I once read a portion of Aristotle's Nichomachean Ethics.  He was wondering what this elusive eudaimonia was, and didn't have much of an answer.  Like all naturalists, he left things incomplete with his basic presupposition that happiness was doing good things.  It never quite amounted to anything.  He could never determine a human activity that was a means unto itself, the ultimate end.

What John proposes here flips those Greek notions on their heads.  Now there is an ultimate end.  Now there is a purpose to human life.

All our lives, we're going somewhere.  We might not put it that way, but we feel it.  We're the main characters of our own stories, and every good story has a good twist and a good ending.  Everything fleshes out, and we arrive.  At least, if we wrote a book about it.  That's how intuitively we feel things should be.  In real life, it doesn't always feel that way.  We live, then we die, and it doesn't seem as if our dying breath was particularly more fulfilled than our first.

What the Gospel promises us, though, is that our stories will turn out as they ought to.  At the end of days, with the resurrection of the dead.

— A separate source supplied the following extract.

[-28.9, -19.2, -12.6], "rev-vdW-DF2": [-20.8, -12.7, -7.2], "optB88-vdW": [-17.2, -9.7, -4.7], "spread": [11.7, 9.5, 7.9]}}}, "fastest_reaction_by_r²SCAN+rVV10_at_250_C": {"equation": "HfCp(NMe₂)₃ → C₁₁H₂₂HfN₃* + H*, by C–H scission", "doubts": ["Some of these results are doubtful; see the notes after them."], "sort": "scission of one of its C–H bonds", "lengths_at_its_top_Å": {"C–H, parting": 1.46}, "bader_charge_of_the_gas's_atoms_at_its_end_e": -1.29, "barrier_eV": {"r²SCAN+rVV10": 0.95, "rev-vdW-DF2": 0.82, "optB88-vdW": 0.66, "spread": "0.29 eV (31%)"}, "top_eV": {"r²SCAN+rVV10": -3.21, "rev-vdW-DF2": -2.67, "optB88-vdW": -2.52, "spread": "0.69 eV (21%)"}, "reaction_energy_eV": {"r²SCAN+rVV10": -4.35, "rev-vdW-DF2": -3.69, "optB88-vdW": -3.54, "spread": "0.81 eV (19%)"}, "vibrations": "calculated", "log10_prefactor_per_second_at_250_C": 10.8, "notes_on_the_results": {"doubts": ["By r²SCAN+rVV10 at 250 °C its H could return within a second, so its rate holds only if that H is carried off.", "On its path the molecule comes near its periodic image, so the values include that contact."]}}, "log10_rate_of_the_fastest_reaction_per_site_per_second": {"r²SCAN+rVV10": [-0.4, 1.7, 3.1], "rev-vdW-DF2": [1.2, 3.0, 3.8], "optB88-vdW": [3.0, 3.9, 4.0], "spread": [3.4, 2.2, 0.9]}, "other_reactions": [{"equation": "HfCp(NMe₂)₃ → Hf(C₅H₅)(NMe₂)₂* + NMe₂*", "doubts": ["Some of these results are doubtful; see the notes after them."], "r²SCAN+rVV10": {"top_eV": -2.97, "reaction_energy_eV": -4.24}, "notes_on_the_results": {"doubts": ["On its path the molecule comes near its periodic image, so the values include that contact.", "Its reaction energy is that of a lower form of the product, to which no way was calculated."]}}, {"equation": "HfCp(NMe₂)₃ → Hf(NMe₂)₃* + C₅H₅*", "doubts": ["Some of these results are doubtful; see the notes after them."], "r²SCAN+rVV10": {"top_eV": -2.76, "reaction_energy_eV": -3.77}, "notes_on_the_results": {"doubts": ["At 250 °C its product mostly falls back.", "One of its bonds parts where no saddle was located, so its saddle is that of another stage.", "Its saddle is very loose, or another motion's.", "On its path the molecule comes near its periodic image, so the values include that contact."]}}], "notes_on_the_results": {"doubts": ["The bound molecule comes within 2.1 Å of its periodic image, so its energy includes that contact.", "The bound molecule has a bond far longer than in the gas (Hf–C, by 89%), so it's only loosely called whole. Its binding, and the barriers that count from it, are those of a molecule that has already opened or partly come apart."]}}, "SiO₂": {"cell": "1.45 nm², 101 atoms before the gas, 1×1 k-points and 540 eV", "whole_molecule": {"held_by": "1 hydrogen bond between its N and the face's H", "shortest_distances_Å": {"its N to the face's H": 1.6}, "its_most_stretched_bond": "Hf–N, by 5%", "bader_charge_of_the_bound_molecule_e": 0.15, "binding_energy_eV": {"r²SCAN+rVV10": -1.3, "rev-vdW-DF2": -1.15, "optB88-vdW": -1.51, "HSE06-D3(BJ)": -1.37, "ωB97M-V": -1.32, "spread": "0.36 eV (28%)"}, "vibrations": "calculated", "desorption": {"log10_prefactor_per_second_at_250_C": 20.6, "log10_rate_constant_per_second": {"r²SCAN+rVV10": [6.2, 9.0, 10.9], "rev-vdW-DF2": [8.0, 10.4, 12.0], "optB88-vdW": [3.7, 6.9, 9.1], "HSE06-D3(BJ)": [5.4, 8.3, 10.3], "ωB97M-V": [6.0, 8.8, 10.7], "spread": [4.3, 3.5, 2.9]}}}, "fastest_reaction_by_r²SCAN+rVV10_at_250_C": {"equation": "O–H* + HfCp(NMe₂)₃ → O–Hf(C₅H₅)(NMe₂)₂* + HNMe₂", "sort": "exchange of its NMe₂ with the face's O–H", "lengths_at_its_top_Å": {"O–H, parting": 1.85, "H–N, forming": 1.02, "Hf–O, forming": 2.92}, "barrier_eV": "Its top lies below the bound state that is given.", "top_eV": {"r²SCAN+rVV10": -1.59, "rev-vdW-DF2": -1.46, "optB88-vdW": -1.9, "HSE06-D3(BJ)": -1.66, "ωB97M-V": -1.71, "spread": "0.44 eV (28%)"}, "reaction_energy_with_the_by_product_in_the_gas_eV": {"r²SCAN+rVV10": -1.74, "rev-vdW-DF2": -1.66, "optB88-vdW": -1.95, "HSE06-D3(BJ)": -1.9, "ωB97M-V": -1.85, "spread": "0.29 eV (17%)"}, "desorption_barrier_of_the_by_product_eV": {"r²SCAN+rVV10": 0.24, "rev-vdW-DF2": 0.13, "optB88-vdW": 0.28, "HSE06-D3(BJ)": 0.12, "ωB97M-V": 0.3, "spread": "0.18 eV (75%)"}, "vibrations": "calculated"}, "log10_rate_of_the_fastest_reaction_per_site_per_second": {"r²SCAN+rVV10": [4.1, 4.1, 4.0], "rev-vdW-DF2": [4.1, 4.1, 4.0], "optB88-vdW": [4.1, 4.1, 4.0], "HSE06-D3(BJ)": [4.1, 4.1, 4.0], "ωB97M-V": [4.1, 4.1, 4.0], "spread": [0.0, 0.0, 0.0]}, "other_reactions": [{"equation": "O–H* + HfCp(NMe₂)₃ → O–Hf(NMe₂)₃* + CpH", "doubts": ["Some of these results are doubtful; see the notes after them."], "r²SCAN+rVV10": {"top_eV": 0.1, "reaction_energy_with_the_by_product_in_the_gas_eV": -0.67}, "notes_on_the_results": {"doubts": ["Another proposed path, which might be lower, came to nothing in DFT.", "A neighbouring proton served, and at the path's end its group hasn't got the reacting group's own in return."]}}]}}, "comparison": {"about": "These are calculated steps on ideal slabs, and no forecast of whether or where a film grows, even where the methods agree. A rule that we built on such steps called 22 of 50 published cases of selective deposition rightly (44%), where always saying “no selectivity” gets 25. What follows comes from the same states as the rates above. The precursor's uptake is how often an empty site gains it for at least a second. Where the bound molecule stays that long, every collision is assumed to count, less any that a calculated saddle before that state turns back. Otherwise it's the collisions times the chance of its likeliest reaction that leaves its central atom there. It has a range where a product can fall back or carry that atom off, or where the whole molecule, if it ignored its neighbours, would fill most sites but leaves within a second, as the further step that uses that state up takes a second or no time.", "log10_of_the_precursor's_uptake_on_W(110)_over_that_on_SiO₂": {"r²SCAN+rVV10": [0.0, 0.0, 0.0], "rev-vdW-DF2": [0.0, 0.0, 0.0], "optB88-vdW": [0.0, 0.0, 0.0], "spread": [0.0, 0.0, 0.0]}, "at_250_C": "By r²SCAN+rVV10, on W(110) the precursor binds by 4.2 eV and stays, and is assumed to be taken up at every collision, which is an upper limit, as any barrier on its way in is left out. On W(110) its bound state already has a bond far longer than in the gas, and so is partly reacted. On SiO₂ the precursor is taken up by reacting (O–H* + HfCp(NMe₂)₃ → O–Hf(C₅H₅)(NMe₂)₂* + HNMe₂), at about 10^4 s⁻¹. Its calculated uptake is within tenfold on the two by all 3 methods. It's over 1 s⁻¹ on both by all 3 methods."}, "run_times": {"about": "Measured hours of all the 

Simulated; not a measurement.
{"formula": "Gd2Cl5", "space_group": "P2_1/m", "property": "relaxed structure and formation energy", "method": {"name": "r²SCAN+rVV10", "program": "dft", "known_error": "On compounds with a large volume per atom in our tests, it missed measured formation enthalpies by 0.06 eV per atom and volumes by 1.7% on average. Its competing phases and elements may have used any of our builds. Put on one zero, their energies agreed within 0.13 meV per atom in nine of ten, but about one magnetic run in fifty ended in another state."}, "notes": ["A learned potential took the relaxation's first steps, and DFT finished it. No distortion of lower symmetry was looked for, except any that an order of spins or orbitals brings, so the crystal may be unstable against one.", "The hull is built from a list of measured and predicted phases of these elements, in the same method. Most of those were relaxed by a learned potential and then loosely by DFT, which in a few left the potential's cell as it was.", "A label such as Gd1 counts that element's sites, in the structure's order.", "The formation energy is relative to ferromagnetic hcp Gd and Cl₂ molecules.", "Our list of phases has no other structure of this formula, so none was compared.", "r²SCAN+rVV10 can choose the wrong magnetic order, or give one to a crystal that really has none."], "caution": "Some of these results are doubtful; see the notes after them.", "structure": {"cell": {"a": 7.209, "b": 3.895, "c": 12.314, "beta": 88.71}, "sites": [["Gd", "2e", 0.0744, 0.25, 0.1617], ["Gd", "2e", 0.5749, 0.25, 0.6597], ["Cl", "2e", 0.1459, 0.25, 0.9299], ["Cl", "2e", 0.3116, 0.25, 0.4883], ["Cl", "2e", 0.6677, 0.25, 0.2716], ["Cl", "2e", 0.6539, 0.25, 0.8801], ["Cl", "2e", 0.9554, 0.25, 0.6779]], "relaxed_in": "r²SCAN+rVV10", "before_relaxation": {"source": "a calculated one, made by putting other elements into a structure from the Materials Project or the Crystallography Open Database and relaxing it with the learned potential PET-OMat", "space_group": "P2_1/m", "cell": {"a": 7.578, "b": 3.963, "c": 12.852, "beta": 90.35}, "sites": [["Gd", "2e", 0.0726, 0.25, 0.1568], ["Gd", "2e", 0.5774, 0.25, 0.6559], ["Cl", "2e", 0.1423, 0.25, 0.9311], ["Cl", "2e", 0.3155, 0.25, 0.4847], ["Cl", "2e", 0.6456, 0.25, 0.2778], ["Cl", "2e", 0.6652, 0.25, 0.8719], ["Cl", "2e", 0.9493, 0.25, 0.6856]]}}, "values": {"formation_energy_eV_per_atom": -2.597, "energy_above_hull_meV_per_atom": 0, "cohesive_energy_eV_per_atom": 4.76, "band_gap_eV": 0.53, "gap_is_direct": false, "least_direct_gap_eV": 1.14, "density_g_per_cm3": 4.72, "volume_Å3_per_atom": 24.69, "magnetic_order": "ferromagnetic", "kind_of_order_is_decided_in_this_method": false, "net_moment_μB_per_formula_unit": 15.0, "dimensions_of_bonding": 3, "is_polar": false, "nearest_neighbours_Å": {"Gd–Cl": 2.74}, "neighbours": {"Gd1": "8 Cl at 2.77 to 3.20 Å", "Gd2": "7 Cl at 2.74 to 2.87 Å", "Cl1, Cl2 and Cl4": "3 Gd at 2.77 to 2.89 Å", "Cl3": "3 Gd (2 at 2.74 and 1 at 3.20 Å, the nearest two 91° apart)", "Cl5": "3 Gd (1 at 2.76 and 2 at 2.78 Å)"}, "shortest_distances_of_other_pairs_Å": {"Gd–Gd": 3.9}, "lowest_mixture_of_other_formulas": [{"formula": "GdCl3", "space_group": "P6_3/m", "share_of_atoms": 0.571, "formation_energy_eV_per_atom": -2.69, "structure_is_from": "the Materials Project"}, {"formula": "GdCl2", "space_group": "R3m", "share_of_atoms": 0.429, "formation_energy_eV_per_atom": -2.429, "structure_is_from": "Alexandria"}], "energy_above_that_mixture_meV_per_atom": -19}, "notes_on_the_results": {"notes": ["Through its 8 Cl, Gd1 shares faces with 2 Gd, edges with 4 Gd, and corners with 2 Gd. Through its 7 Cl, Gd2 shares edges with 6 Gd, and corners with 2 Gd.", "The crystal's strongest bonds, judged by their lengths, formed layers before its relaxation, and now form a three-dimensional network. A bond that joins them, Gd–Cl, has shortened from 3.60 to 3.20 Å.", "The magnetic order is undecided, since the lowest states are too close to rank with confidence.", "The band gap runs from the top of the valence bands at a point near k = (0, 0.31, 0.48) in the majority spin to the bottom of the conduction bands at the zone-boundary point k = (0, 0.5, 0) in the other. The least direct gap within one spin lies at the zone-boundary point k = (0.5, 0, 0.5). Here k is in the reciprocal axes of the conventional cell.", "At its size, the gap in r²SCAN+rVV10 is typically 20 to 40% too narrow, by our tests, and can be under half the real one."]}, "run_times": {"relaxation_and_ground_state": ["The learned potential PET-OMat, first guess at the structure, which DFT may not use (14 atoms): 10 s on 4 vCPUs (AMD EPYC).", "r²SCAN+rVV10 single point, 16 runs (spin-polarised): from 14 s (14 atoms, 24 k-points) to 2.1 min (14 atoms, 60 k-points, light settings) on 4 vCPUs, summing to 12 min.", "r²SCAN+rVV10 single point, 8 runs (spin-polarised): from 3 s (28 atoms, 28 k-points, light settings) to 4 s (14 atoms, 120 k-points) on one H100 GPU, summing to 25 s.", "r²SCAN+rVV10 single point, 13 runs (spin-polarised): from 8 s to 44 s (both of those: 28 atoms, 28 k-points, light settings) on 16 vCPUs, summing to 3.9 min.", "r²SCAN+rVV10 relaxation (14 atoms, 60 k-points, spin-polarised, 8 steps): 5 s on one H100 GPU.", "r²SCAN+rVV10 relaxation (14 atoms, 60 k-points, spin-polarised, 2 steps): 2.4 min on 4 vCPUs (AMD EPYC 7R43).", "r²SCAN+rVV10 single point with band energies, 3 runs (14 atoms, 120 k-points, spin-polarised): from 15 s (bands at 47 k-points) to 46 s (bands at 130 k-points) on 16 vCPUs, summing to 76 s.", "Together these used 2.3 vCPU-hours and 30 s of an H100."]}}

Everything will be as it ought to.

We will have fulfillment.

And along the way, I can't help but feel that there should be some awesome music, so writers named John can bang their heads like they're Wayne Campbell.

...

Long spiel there?  I know!  But I suppose I knew what I was going into there when I thought to write a commentary on that one verse alone.  I sincerely have trouble wrapping my thoughts around the implications of the language, and as they say, the first line in any book is always the most important.

I guess it was a success.  He hooked me and I suppose I will have to share my thoughts on the rest of the letter, but later.  I love eschatology, partially as a nerd, but mostly as a writer.  It helps me figure things out, what's important, and what's real.  So of course, I understand that the rest of the letter is important, too, and they tell me unique things about that story, but I had to first set the tone.

My greatest regret is that, in all this commentary about the big things, I didn't mention any Grace.  Really, it should make its way into everything, but I do hope to see a clear connection between God's story and God's character of Grace as I move along.

What do others think?  Should we be particularly moved when we read grand statements about the Beginning and the Word?  Is it as amazing as I think it is?  How much does this relate to other areas of faith and the questions a new Christian or an outsider might have?  Or if I take much of a visible interest in this, do I make my faith inaccessible to others?  What does this have to do with personal testimony?

I'm curious.

Shannon, Shelby, you might recognize some of my crazy talk from the Michael D. Williams book Far As the Curse is Found, back from those old Core classes.  Of all of the books I have completed on my bookshelf, I'd say that this one and Boundaries were among the most useful and insightful, so I recommend it to anyone.  I might give away mine and buy another one so I can be underline with a little more design.

I will write again whenever I have the time.  Mitchell and Brody, continue with your hard work and just know that school has been coming along for me, too.  Shannon, keep on blogging.  Shelby, say hello to Hannah for me.  Peace be with you!